Stopping and restarting one of the servers did not result in a recovery. However, probably depending on how the synchronizing stopped and what the state of the db was at the time, "symbol-bootstrap healtchCheck" sometimes indicates the server was restarted while synchronizing did not continue.

Anyways, on all instances, log files were collected and looked at. Feedback was received from Wayon Blair: "The broker was timed out while trying to update the mongo database."

If such cases would occur, for whatever reason or cause:

First It would be better for the Symbol software itself to be able to deal with the restricted server resources and continue working or at least being able to recover from the situation when restarted.

Second, in case the software is not dealing with such a situation for whatever reason, symbol-bootstrap should be able to indicate there is an issue or a problem and indicate synchronizing has stopped to the node operator

Third, I would be best to indicate what could have caused the issue to occur and to make a suggestion about what action to take.

Thanks for considering... it would help future node owners.

fboucquez commented 3 years ago

Thanks @realgarp

1) The recovery issues would be related to https://github.com/nemtech/symbol-bootstrap/issues/108 which we are working on it.

2) Rest's health check validates the connection against the Mongo DB and the Server API. It doesn't check if the node is synchronizing or not.
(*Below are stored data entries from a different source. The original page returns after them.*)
Computed values

HSE gives SnHgS2 (space group P3m1) (remark: doubtful: it relaxed to a cell whose proportions differ from the given one's by over 8%) a calculated band gap E$_g$ of 0.6 eV.
evGW@r2SCAN predicts that CuAlSTe (space group Cc) (+3% biaxial strain in the (001) plane, other dimensions held) has a calculated band gap E$_g$ of 2.0 eV.
MN12-SX predicts that Ga$_2$In (space group Fd$\bar{3}$m, No. 227) has a calculated band gap E$_g$ of 0.0 eV.
HSE gives β1-V$_2$H a calculated band gap E$_g$ of 0.0 eV. When VH0.5 (alloy) is measured, the band gap is 0 eV (a metal, no gap).
HSE predicts that Ca$_2$BaBr$_6$ (space group P$\bar{3}$1m, No. 162) has a calculated band gap E$_g$ of 5.9 eV.
r²SCAN gives ordered Mg$_{0.5}$Zn$_{0.5}$O (space group P$\bar{6}$m2, No. 187) (uniaxially strained by +2.4% along [1$\bar{1}$00]) (remark: doubtful: two programs disagree under PBEsol) a calculated band gap E$_g$ of 1.7 eV. In experiments on Mg0.5Zn0.5O (alloy, P63mc), the band gap is 4.5 eV (film).
PBEsol+DMFT predicts that W$_2$VCN$_2$ (space group C2, No. 5) (under 10 GPa) has a calculated band gap E$_g$ of 0.0 eV.
HSE gives Mg$_5$OTe$_4$ (space group I$\bar{4}$m2, No. 119) a calculated band gap E$_g$ of 3.1 eV.
WC gives Zn$_2$Sr$_2$OSe$_2$F$_2$ (space group I4/mmm, No. 139) (keeping the Ba$_2$Zn$_2$OSe$_2$F$_2$ lattice) a calculated band gap E$_g$ of 2.0 eV.
r2SCAN+D3(BJ) predicts that Rb2CaMgSb2 (space group P-4m2) has a calculated band gap E$_g$ of 1.7 eV.
HSE06+D3(BJ) predicts that Al$_2$MgSe$_4$ (space group R$\bar{3}$m, No. 166) has a calculated band gap E$_g$ of 2.2 eV.
r²SCAN predicts that Zn$_4$Hg$_2$S$_3$Se$_3$ (space group P3m1, No. 156) (uniaxially strained by -2% along [0001]) has a calculated band gap E$_g$ of 1.0 eV.
GGA-PBEsol gives InAu$_2$Y$_3$ (space group P4/mmm, No. 123) (under biaxial strain of +1% in the (100) plane) a calculated band gap E$_g$ of 0.0 eV.
HSE gives La$_3$O$_4$Br (space group P4/mmm, No. 123) a calculated band gap E$_g$ of 3.9 eV.
r²SCAN predicts that SnPb$_5$Te$_6$ (space group P$\bar{3}$m1, No. 164) has a calculated band gap E$_g$ of 0.9 eV.
HSE06+D3(BJ) predicts that W2MoS5Te (space group P3m1) has a calculated band gap E$_g$ of 0.6 eV.
GGA-PBEsol gives GaIn$_2$P$_2$As (space group Cm, No. 8) (keeping the In$_2$GaP$_2$Sb lattice) a calculated band gap E$_g$ of 0.0 eV.
DD-r2SCANH gives GaBiO$_3$ (space group Pcca, No. 54) (uniaxially strained by -1.2% along [001]) a calculated band gap E$_g$ of 3.8 eV.
r²SCAN gives Sr2ZrTiN4 (space group P4mm) (on the lattice of Ba2ZrTiN4) a calculated band gap E$_g$ of 1.3 eV.
WC gives SnSbO$_2$I (space group I4mm, No. 107) a calculated band gap E$_g$ of 1.3 eV.
DFT-LDA predicts that Ir$_3$Cr (space group Pm$\bar{3}$m, No. 221) (under biaxial strain of -1.5% in the (110) plane) has a calculated band gap E$_g$ of 0.0 eV.
BLYP predicts that Al$_2$Ga$_3$InP$_6$ (space group P3m1, No. 156) has a calculated band gap E$_g$ of 0.8 eV.
DD-r2SCANH predicts that Ta$_2$O$_5$ (space group Pmmn, No. 59) (under biaxial strain of +1.6% in the (100) plane) has a calculated band gap E$_g$ of 4.8 eV. In experiments on unstrained Ta2O5 (phase not stated), the band gap is 4.0 eV (approximate).
TM gives Hf$_3$BN$_2$ (space group Immm, No. 71) (under biaxial strain of -2.25% in the (001) plane) a calculated band gap E$_g$ of 0.0 eV.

Full synchronization, especially on this test stressed testnet, takes a while. Let us think about how can rest/bootstrap/server tell us if the synchronization is happing. If you are a supernode owner, the node monitoring service will show you how's the status of your node.

3) This is case by case, if error X occurs, do Y. We cannot do generic recommendations without looking at the logs to analyze.

@Wayonb, what's your input?